As we closed out the run of our fall studio show, Toothless, our two leads were engaged in some frantic banter around a kitchen table. The young actor playing Z, a shape shifting vampire born without fangs with a distaste for blood, swung his legs up on the kitchen table and inadvertently sent a bowl of cereal flying through the air.  The collective gasp from the audience was punctuated with the crash of porcelain shards and Captain Crunch everywhere.  Now things were getting good.

To their credit the actors, did their best to keep going. But the audience would have none of it. Our nervous laughter built into full bellied guffaws as the actor’s pallor moved to a darker shade of red.
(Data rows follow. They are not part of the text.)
Calculated properties

amorphous SiOCN with 11 at.% H (Si₄₀O₄₀N₁₈C₁₀H₁₄ model), reaction Si-C + HF → Si-F + H-C of one molecule with one Si-C bond, at one 1.98 Å bond picked for a low product, with the attacked Si bonded to 3 O and 1 C, and the leaving C to 2 H and 2 Si at angles of 101°, 102° and 140° to the bond, in the product / r2SCAN+rVV10 (remark: the glass is a bond-switching model) / net Bader charge of the silicon atom under attack: 3.27 e / partial charge (Bader) on the leaving C: -0.80 e / net Bader charge on the reacting molecule's F: -0.85 e / net atomic charge of the transferred H from Bader analysis: 0.11 e
hydrogenated amorphous silicon carbonitride (SiCN:H) with 39% H (modelled as Si36N22C28H54), reaction Si-N + H2S → Si-SH + H-N of one molecule with one Si-N bond, at one 1.79 Å bond picked for a low product, with the attacked Si bonded to 4 N, and the leaving N to 3 Si at angles of 112° and 127° to the bond, at the transition state / r2SCAN+rVV10 (remark: the glass is a bond-switching model) / net Bader charge of the silicon atom under attack: 3.03 e / partial charge (Bader) on the leaving N: -2.17 e / net Bader charge on the reacting molecule's S: -0.46 e / net atomic charge of the transferred H from Bader analysis: 0.35 e
Si₃₂C₁₆O₄₈H₃₂ model of organosilicate glass (SiCOH) in which one bridge in four is CH₂, reaction Si-C + HF → Si-F + H-C of one molecule with one Si-C bond, at one 1.87 Å bond picked for a low product, with the attacked Si bonded to 2 O and 2 C, and the leaving C to 2 H and 2 Si at angles of 107°, 111° and 116° to the bond, before the molecule comes / r2SCAN+rVV10 (remark: the glass is a bond-switching model) / net Bader charge of the silicon atom under attack: 3.03 e / partial charge (Bader) on the leaving C: -1.46 e
amorphous SiN:H containing 20 at.% hydrogen (modeled as Si₄₄N₆₂H₂₆), reaction Si-H + H2S → Si-SH + H2 of one molecule with one Si-H bond, at one 1.48 Å bond picked for a low transition state, with the attacked Si bonded to 1 H and 3 N, and the leaving H to 1 Si, in the product / r2SCAN+rVV10 (remark: the glass is a bond-switching model; other bonds change too) / net Bader charge of the silicon atom under attack: 2.99 e / net Bader charge on the reacting molecule's S: -0.77 e
organosilicate glass (SiCOH) with one methyl group to each Si (modelled as Si22C22O33H66), reaction Si-O + HBr → Si-Br + H-O of one molecule with one Si-O bond, at one 1.65 Å bond picked for a low product, with the attacked Si bonded to 3 O and 1 C, and the leaving O to 2 Si at an angle of 128° to the bond, with the molecule beside it, before it reacts / r2SCAN+rVV10 (remark: the glass is a bond-switching model) / net Bader charge of the silicon atom under attack: 3.14 e / partial charge (Bader) on the leaving O: -1.64 e / net Bader charge on the reacting molecule's Br: -0.16 e / net atomic charge of the transferred H from Bader analysis: 0.18 e
densified amorphous SiO2, reaction Si-O + H2O → Si-OH + H-O of one molecule with one Si-O bond, at one 1.63 Å bond picked as typical, with the attacked Si bonded to 4 O, and the leaving O to 2 Si at an angle of 131° to the bond, before the molecule comes / r2SCAN+rVV10 (remark: the glass is a bond-switching model) / net Bader charge of the silicon atom under attack: 3.26 e / partial charge (Bader) on the leaving O: -1.63 e
a-SiC:H with 42 at.% H (modeled as Si₄₀C₄₄H₆₀), reaction Si-H + NH3 → Si-NH2 + H2 of one molecule with one Si-H bond, at one 1.49 Å bond picked as typical, with the attacked Si bonded to 1 H, 2 C and 1 Si, and the leaving H to 1 Si, in the product / r2SCAN+rVV10 (remark: the glass is a bond-switching model) / net Bader charge of the silicon atom under attack: 1.74 e / net Bader charge on the reacting molecule's N: -1.58 e
porous organosilicate glass (SiCOH) with two methyl groups to three Si (modelled as Si27C18O45H54), reaction Si-O + HCl → Si-Cl + H-O of one molecule with one Si-O bond, at one 1.61 Å bond picked as typical, with the attacked Si bonded to 4 O, and the leaving O to 2 Si at an angle of 149° to the bond, in the product / r2SCAN+rVV10 (remark: the glass is a bond-switching model) / net Bader charge of the silicon atom under attack: 3.19 e / partial charge (Bader) on the leaving O: -1.48 e / net Bader charge on the reacting molecule's Cl: -0.76 e / net atomic charge of the transferred H from Bader analysis: 0.65 e
amorphous SiO2 with one OH group to six Si (modelled as Si36O75H6), reaction Si-OH + HCl → Si-Cl + H2O of one molecule with one Si-OH bond, at one 1.62 Å bond picked for a low transition state, with the attacked Si bonded to 4 O, and the leaving O to 1 H and 1 Si at an angle of 118° to the bond, in the product / r2SCAN+rVV10 (remark: the glass is a bond-switching model) / net Bader charge of the silicon atom under attack: 3.19 e / net Bader charge on the reacting molecule's Cl: -0.76 e
methylated silica glass (SiCOH) with three Si atoms per methyl group (simulation cell Si₃₀C₁₀O₅₅H₃₀), reaction Si-O + H2 → Si-H + H-O of one molecule with one Si-O bond, in the transition-state structure for one 1.63 Å bond of the attacked SiO4 unit, selected for a low-energy TS, the leaving O bridging 2 Si at an angle of 126° / r2SCAN+rVV10 (remark: the glass is a bond-switching model) / net Bader charge of the silicon atom under attack: 3.21 e / partial charge (Bader) on the leaving O: -1.53 e / Bader charge on the attacking H atom of the molecule: -0.50 e / net atomic charge of the transferred H from Bader analysis: 0.45 e
hydrogenated amorphous silicon carbonitride (SiCN:H) with 21% H (modelled as Si46N32C26H28), reaction Si-H + HF → Si-F + H2 of one molecule with one Si-H bond, at one 1.48 Å bond picked for a low product, with the attacked Si bonded to 1 H and 3 N, and the leaving H to 1 Si, before the molecule comes / r2SCAN+rVV10 (remark: the glass is a bond-switching model) / net Bader charge of the silicon atom under attack: 2.99 e / partial charge (Bader) on the leaving H: -0.68 e
F-doped silicon oxide (SiOF) with 7 at.% F (amorphous Si₃₆F₈O₆₈ model), reaction Si-F + HF → Si-F + HF of one molecule with one Si-F bond, at one 1.58 Å bond picked as typical, with the attacked Si bonded to F at 1.58, O at 1.60, O at 1.61 and O at 1.61 Å, and the leaving F to 1 Si, with the molecule beside it, before it reacts / r2SCAN+rVV10 (remark: the glass is a bond-switching model) / net Bader charge of the silicon atom under attack: 3.28 e / partial charge (Bader) on the leaving F: -0.85 e / net Bader charge on the reacting molecule's F: -0.78 e / net atomic charge of the transferred H from Bader analysis: 0.76 e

Li2MgIn (No. 225) by PBEsol, quasi-harmonic to first order → αL (directional mean, 300 K, PBEsol) 34.3 ppm/K, GGA-PBEsol mean Grüneisen coefficient at room temperature 1.56, thermal pressure coefficient αK_T at room temperature (PBEsol) 3.16 MPa/K
HoPd2Ge2 (No. 129) by PBEsol, quasi-harmonic to first order → αL (directional mean, 300 K, PBEsol) 13.0 ppm/K, linear thermal expansivity α averaged from 300 K to 1000 K using the PBEsol functional 13.5 ppm/K, GGA-PBEsol mean Grüneisen coefficient at room temperature 2.18, thermal pressure coefficient αK_T at room temperature (PBEsol) 4.92 MPa/K
YZn2Al6P8 (No. 156) by PBEsol, quasi-harmonic to first order → αL (directional mean, 300 K, PBEsol) 4.7 ppm/K, linear thermal expansivity α averaged from 300 K to 1000 K using the PBEsol functional 5.7 ppm/K, GGA-PBEsol mean Grüneisen coefficient at room temperature 0.68, thermal pressure coefficient αK_T at room temperature (PBEsol) 1.21 MPa/K
NbNiB2 (Pnma) by PBEsol, quasi-harmonic to first order → αL (directional mean, 300 K, PBEsol) 6.2 ppm/K, linear thermal expansivity α averaged from 300 K to 1000 K using the PBEsol functional 7.8 ppm/K, GGA-PBEsol mean Grüneisen coefficient at room temperature 1.65, thermal pressure coefficient αK_T at room temperature (PBEsol) 5.28 MPa/K
HgInSbTe (No. 160) by PBEsol, quasi-harmonic to first order → αL (directional mean, 300 K, PBEsol) 5.7 ppm/K, linear thermal expansivity α averaged from 300 K to 1000 K using the PBEsol functional 6.0 ppm/K, GGA-PBEsol mean Grüneisen coefficient at room temperature 0.60, thermal pressure coefficient αK_T at room temperature (PBEsol) 0.70 MPa/K
TmHg (Pm-3m) by PBEsol, quasi-harmonic to first order → αL (directional mean, 300 K, PBEsol) 12.8 ppm/K, linear thermal expansivity α averaged from 300 K to 1000 K using the PBEsol functional 12.7 ppm/K, GGA-PBEsol mean Grüneisen coefficient at room temperature 1.70
Ca3ErGa2 (No. 26) by PBEsol, quasi-harmonic to first order → αL (directional mean, 300 K, PBEsol) 16.2 ppm/K, linear thermal expansivity α averaged from 300 K to 1000 K using the PBEsol functional 16.8 ppm/K, GGA-PBEsol mean Grüneisen coefficient at room temperature 1.04, thermal pressure coefficient αK_T at room temperature (PBEsol) 1.58 MPa/K
YPt4Ge12 (No. 204) by PBEsol, quasi-harmonic to first order → αL (directional mean, 300 K, PBEsol) 12.4 ppm/K, linear thermal expansivity α averaged from 300 K to 1000 K using the PBEsol functional 12.9 ppm/K, GGA-PBEsol mean Grüneisen coefficient at room temperature 2.05, thermal pressure coefficient αK_T at room temperature (PBEsol) 4.38 MPa/K
NaHoIn6 (No. 225) by PBEsol, quasi-harmonic to first order → αL (directional mean, 300 K, PBEsol) 22.6 ppm/K, GGA-PBEsol mean Grüneisen coefficient at room temperature 1.92, thermal pressure coefficient αK_T at room temperature (PBEsol) 3.27 MPa/K
NbOs3 (No. 194) by PBEsol, quasi-harmonic to first order → αL (directional mean, 300 K, PBEsol) 6.8 ppm/K, linear thermal expansivity α averaged from 300 K to 1000 K using the PBEsol functional 7.2 ppm/K, GGA-PBEsol mean Grüneisen coefficient at room temperature 2.55
lanthanum hexaboride (No. 221) by PBEsol, quasi-harmonic to first order → αL (directional mean, 300 K, PBEsol) 5.3 ppm/K, linear thermal expansivity α averaged from 300 K to 1000 K using the PBEsol functional 7.4 ppm/K, GGA-PBEsol mean Grüneisen coefficient at room temperature 1.24 [measured: linear thermal expansion coefficient = 6.4 10⁻⁶/K (cubic, ceramic)]
HfTi4Ta (No. 191) by PBEsol, quasi-harmonic to first order → αL (directional mean, 300 K, PBEsol) 7.6 ppm/K, linear thermal expansivity α averaged from 300 K to 1000 K using the PBEsol functional 8.1 ppm/K, GGA-PBEsol mean Grüneisen coefficient at room temperature 1.30
ZrRuSb (F-43m) by PBEsol, quasi-harmonic to first order → αL (directional mean, 300 K, PBEsol) 7.9 ppm/K, linear thermal expansivity α averaged from 300 K to 1000 K using the PBEsol functional 8.3 ppm/K, GGA-PBEsol mean Grüneisen coefficient at room temperature 1.77
La4PdTl12 (No. 229) by PBEsol, quasi-harmonic to first order → αL (directional mean, 300 K, PBEsol) 19.1 ppm/K, GGA-PBEsol mean Grüneisen coefficient at room temperature 2.13, thermal pressure coefficient αK_T at room temperature (PBEsol) 3.30 MPa/K
LaMo2Si2B (P4/mmm) by PBEsol, quasi-harmonic to first order → αL (directional mean, 300 K, PBEsol) 6.5 ppm/K, linear thermal expansivity α averaged from 300 K to 1000 K using the PBEsol functional 7.3 ppm/K, GGA-PBEsol mean Grüneisen coefficient at room temperature 1.40, thermal pressure coefficient αK_T at room temperature (PBEsol) 3.00 MPa/K
Ni3H4 (Pm-3m) by PBEsol, quasi-harmonic to first order → αL (directional mean, 300 K, PBEsol) 10.5 ppm/K, linear thermal expansivity α averaged from 300 K to 1000 K using the PBEsol functional 15.8 ppm/K, GGA-PBEsol mean Grüneisen coefficient at room temperature 1.50, thermal pressure coefficient αK_T at room temperature (PBEsol) 5.51 MPa/K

The actress playing the sister made her entrance and delivered her opening line without hesitation: “Have you been eating my cereal again?” She made a quick glance downward and crinkled her nose at the ramparts of breakfast food and thrift store crockery which lay at her feet. She didn’t stoop to clean it up. She was playing a myopic teenage science nerd waiting to see if she had cleared to final round of the county science fair. Cleaning up was something other people did.  They skidded through the rest of scene and the lights went down and the soundtrack music went up.

As we scurried to set things right in the half darkness, the young actor with the punter’s foot wailed out in more than a stage whisper I’M SO VERY SORRY.  Then somebody yanked him offstage.

No apology was needed. This is why we go to live events. Because anything can happen. And frequently does.

This week we will have a thoughtful talk with our company of actors about handling the unexpected onstage. And maybe it will segue way into handling the unexpected in life.